Dive into a long weekend full of adventures with a little cliff jumping. Admiralty House Park – named one of the world’s most adventurous beaches by Men’s Journal – is one of the most popular spots: the water is deep and the cliffs are high. After splashdown, explore the caves carved into the rocks by the British military back in the 1800s.
As the Wall Street Journal discovered, Admiralty House is also a great spot for deep water solo rock climbing. For more rock climbing excitement, try 100-foot-tall Great Head in St. David’s Island. Great Head is steep and requires ropes. Sports climbers will be rewarded with spectacular ocean views as they make their way to the top.
Maybe climbing that cliff wasn’t enough altitude for you? Then it’s time for some parasailing. You’ll be towed behind a motorboat while hooked up to a parachute-style “parasail.” As the boat picks up speed, you’ll float up to 250 feet into the air, the panoramas of the island opening up before your eyes.
Escape to Secluded Beaches
Bermuda’s pink-sand beaches are known for their laid-back vibe. But you can still mix a little adventure in there as well. If you’re the kind of person who loves a little solitude, head to Astwood Cove, tucked away amidst steep cliffs. Careful on the way down! A sheltered cove surrounded by jagged rocks, Jobson’s Cove is a little piece of paradise that feels a world away from everyone and everything. Or head to Cooper’s Island, where you’ll discover teeming tide pools, seabirds like heron and kingfishers, ancient cedar trees and hefty land crabs.

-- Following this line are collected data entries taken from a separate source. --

O 6.858 8.731 7.429
O 1.609 7.473 7.6
O 4.419 10.527 7.602
O 7.407 4.266 7.666
In 6.589 10.893 7.772
O 4.103 4.613 7.964
O 2.571 2.132 8.059
O 8.589 0.426 8.303
O 10.017 8.862 8.419
In 8.108 2.525 8.537
Ga 4.38 2.694 8.503
In 0.251 3.304 8.664
O 6.011 1.83 8.757
O 4.395 8.185 8.885
Zn 8.355 5.464 9.001
O 6.123 5.977 9.162
O 0.07 1.256 9.334
Zn 2.094 7.22 9.385
In 6.565 8.006 9.393
Zn 1.896 0.983 9.589
O 9.41 3.891 9.644
Ga 4.523 5.287 9.715
Ga 4.359 9.854 9.665
O 6.273 10.126 9.823
O 3.784 0.567 10.039
O 1.533 4.216 10.032
Ga 9.96 7.972 10.046
O 1.992 9.388 10.022
O 8.321 7.078 10.211
In 9.57 0.232 10.32
O 4.377 3.498 10.3
O 0.398 6.936 10.434
Zn 6.161 1.137 10.615
O 8.028 1.677 10.602
O 3.311 6.379 10.567
H 3.631 0.749 10.991
Ga 2.734 3.352 11.19
O 9.706 9.389 11.238
N 1.614 9.581 11.203
O 2.129 1.669 11.532
O 4.376 9.212 11.525
In 9.145 3.029 11.693
In 0.908 5.42 11.752
Ga 4.186 7.408 11.85
Zn 7.566 6.43 12.04
O 5.602 6.359 12.25
O 5.28 1.163 12.32
O 10.102 0.961 12.391
O 10.973 3.602 12.386
O 8.209 4.707 12.465
O 2.731 4.502 12.607
Ga 0.872 1.356 12.82
Zn 5.141 10.323 12.806
O 8.209 7.976 13.136
Ga 9.738 9.113 13.068
Ga 2.044 9.114 13.207
Zn 4.44 4.984 13.278
O 3.066 7.529 13.28
O 0.362 8.329 13.545
Ga 5.997 2.096 13.696
O 7.852 2.241 13.7
O 0.164 5.699 13.71
O 1.583 10.846 13.719
O 5.907 3.913 13.945
Al 7.764 4.166 14.075
Al 10.962 3.997 14.192
O 6.348 10.162 14.242
O 0.598 2.275 14.395
Ga 7.074 8.485 14.43
O 9.422 10.034 14.639
In 9.371 1.166 14.791
Al 0.422 7.03 14.77
O 9.334 3.78 14.968
O 7.45 5.706 15.034
O 3.089 9.299 14.986
O 4.067 5.767 15.194
Al 3.561 7.575 15.201
O 5.621 7.634 15.302
O 5.358 1.519 15.373
Al 1.937 10.536 15.483
O 1.92 6.817 15.627
O 3.045 3.413 15.728
Al 6.193 0.018 15.81
Al 5.764 5.745 15.753
O 0.707 4.282 15.915
O 10.075 7.346 15.869
Al 2.438 5.08 15.977
Al 1.359 2.532 16.065
Al 8.506 6.544 16.243
O 7.936 8.381 16.191
Al 9.782 9.131 16.227
O 7.854 0.376 16.281
O 2.251 1.039 16.253
O 0.492 9.77 16.258
Al 4.553 2.808 16.381
O 10.464 1.897 16.602
O 5.673 4.191 16.726
Al 9.639 3.523 16.771
O 5.456 9.813 16.848
Al 6.293 8.211 17.025
O 7.95 2.848 17.339
O 8.86 5.129 17.25
O 3.945 7.712 17.299
O 6.701 6.418 17.356
Al 7.163 4.38 17.674
O 2.712 10.245 17.699
Al 7.86 1.185 17.849
O 2.481 5.253 17.763
O 4.284 1.995 17.904
Al 4.121 9.361 17.895
O 1.524 2.619 18.016
Al 0.997 9.664 17.965
Al 2.629 1.107 18.113
Al 2.686 6.906 18.307
O 10.06 9.165 18.3
O 10.301 3.548 18.513
O 1.32 8.019 18.468
O 6.427 0.541 18.646
Al 10.853 1.809 18.628
Al 1.151 4.335 18.621
O 6.685 8.502 18.742
O 0.809 0.216 18.8
O 9.274 0.869 18.824
O 0.108 5.784 18.825
Al 9.443 5.09 19.181
Al 7.176 6.808 19.215
O 8.928 6.898 19.244
Al 10.686 7.473 19.183
O 7.399 4.823 19.366
Al 5.086 1.559 19.465
Al 9.444 10.306 19.604
O 4.508 9.375 19.661
Al 6.335 9.99 19.817
O 3.315 0.944 19.86
O 3.384 6.771 19.929
O 1.857 4.256 20.315
O 0.436 1.916 20.418
O 5.963 2.837 20.446
O 5.889 6.427 20.388
O 7.97 10.153 20.489
Al 0.941 0.193 20.687
Al 6.107 4.653 20.818
Al 4.782 7.797 20.764
O 2.071 9.779 20.841
O 5.538 0.392 20.88
O 9.723 4.774 20.903
O 0.096 7.513 20.918
Al 3.732 10.544 20.934
O 10.437 10.304 21.02
Al 2.906 5.496 21.055
Al 1.268 3.007 21.448
O 6.148 8.817 21.473
O 4.334 4.594 21.645
Al 1.646 8.181 21.749
Al 6.577 1.683 21.811
Al 0.001 5.828 21.771
O 3.563 8.184 22.049
O 1.754 6.275 22.142
Al 7.567 9.623 22.131
O 8.252 2.344 22.235
O 7.173 4.856 22.306
Al 8.876 4.198 22.372
O 0.953 0.46 22.508
O 2.643 2.466 22.504
O 0.333 3.939 22.587
O 3.835 10.941 22.747
Al 10.584 10.216 22.834
Al 4.106 3.37 22.91
O 6.966 0.108 23.006
O 9.036 9.071 22.974
O 5.582 2.406 23.118
O 9.75 5.954 23.064
Al 2.421 0.846 23.292
O 0.748 8.841 23.259
Al 6.57 5.749 23.716
O 5.005 6.411 23.677
Al 4.114 7.878 23.674
Al 5.318 10.807 23.723
Al 8.68 1.693 23.85
Al 9.245 7.463 23.754
O 9.976 0.498 24.177
O 9.295 3.525 24.21
O 7.559 7.156 24.217
Al 0.09 3.871 24.294
O 5.335 9.111 24.258
O 4.042 3.451 24.685
O 2.812 8.037 24.826
O 2.122 0.499 24.956
Al 5.695 2.603 25.001
Al 1.034 8.377 24.997
O 6.693 4.598 25.106
O 1.007 5.1 25.139
O 5.164 0.78 25.228
O 7.479 1.921 25.162
O 10.259 7.637 25.213
Al 6.522 8.204 25.217
O 0.578 2.53 25.334
Al 0.41 0.693 25.487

Search for Sunken Treasure
Bermuda has been widely recognized as the shipwreck capital of the Atlantic with more shipwrecks per square mile than anywhere else in the world. Where else can you dive wrecks dating from the 1600s to 1997? These wrecks offer snorkellers, scuba divers, and other seafaring visitors some of the best wreck diving in the world. See Bermuda's top shipwreck dives.
Take a Bike Out on the Water
"Hydro-Bikes" are traditional bikes attached to a pair of 10-foot catamaran floats capable of maneuvering over any body of water. A favourite spot for hydro-bikers is the HMS Vixen, a shipwreck whose mast sticks out from under the waves.
Take a Jet Ski Tour
A jet ski tour of Bermuda is an adrenaline rush like no other, giving you a view of the island you simply can’t get in any other way. You’ll zoom all over the turquoise waters and check out otherwise tough-to-get-to gems – secluded beaches, hidden coves and sunken ships.
Fly over Water
Talk about an adrenaline rush! You'll fly nearly 35 feet above Bermuda's turquoise blue waters with one of today's most extreme watersports, fly boarding. "Pilots" are connected to a personal watercraft by a 55-foot long fire hose while secured in wakeboard-style bindings. Coconut Rockets' own Callon Burns recently placed third in the very first North American Flyboarding Championship - a sign these guys love a good adventure.
Go Deep Into The Crystal Caves
Above ground Bermuda is great. Underground Bermuda might be even better. Descend into the otherworldly Crystal Caves, a natural attraction Mark Twain once called “the most beautiful cave in the world.” But don’t take his word for it: see the incredible crystal formations (white stalactites covered with crystallized soda straws) surrounding a crystal-clear, 50-foot-deep lake for yourself.
Hit the Historic Railway Trail
Rent a bike and hit the historic Railway Trail. Spanning the island from end to end, the 18-mile trail follows an abandoned rail bed that winds through tranquil landscapes and along stunning rocky coastlines. Pedal past lush greenery, evocative remnants of Bermuda’s past and majestic ocean views.
Go Wild at Spittal Pond
Spittal Pond is teeming with wildlife. The reserve’s diverse habitats provide a home for a wide variety of animals. The reserve is best known for its unparalleled birdwatching opportunities, and that’s just the beginning of the wildlife you’ll encounter here, from the colourful Sally Lightfoot Crab to fluttering buckeye butterflies. Keep an eye out for the Bermuda skink, one of the rarest lizards in the world.
Climb to the Top of Bermuda
Finish your weekend of Bermuda adventure with a sweeping view of the island from high above. For what may be the best view in all of Bermuda, you’ll have to climb 185 steps to the top of Gibbs Hill Lighthouse. Don’t worry, the sweeping sights are worth every step. And think of all the calories you’ll burn!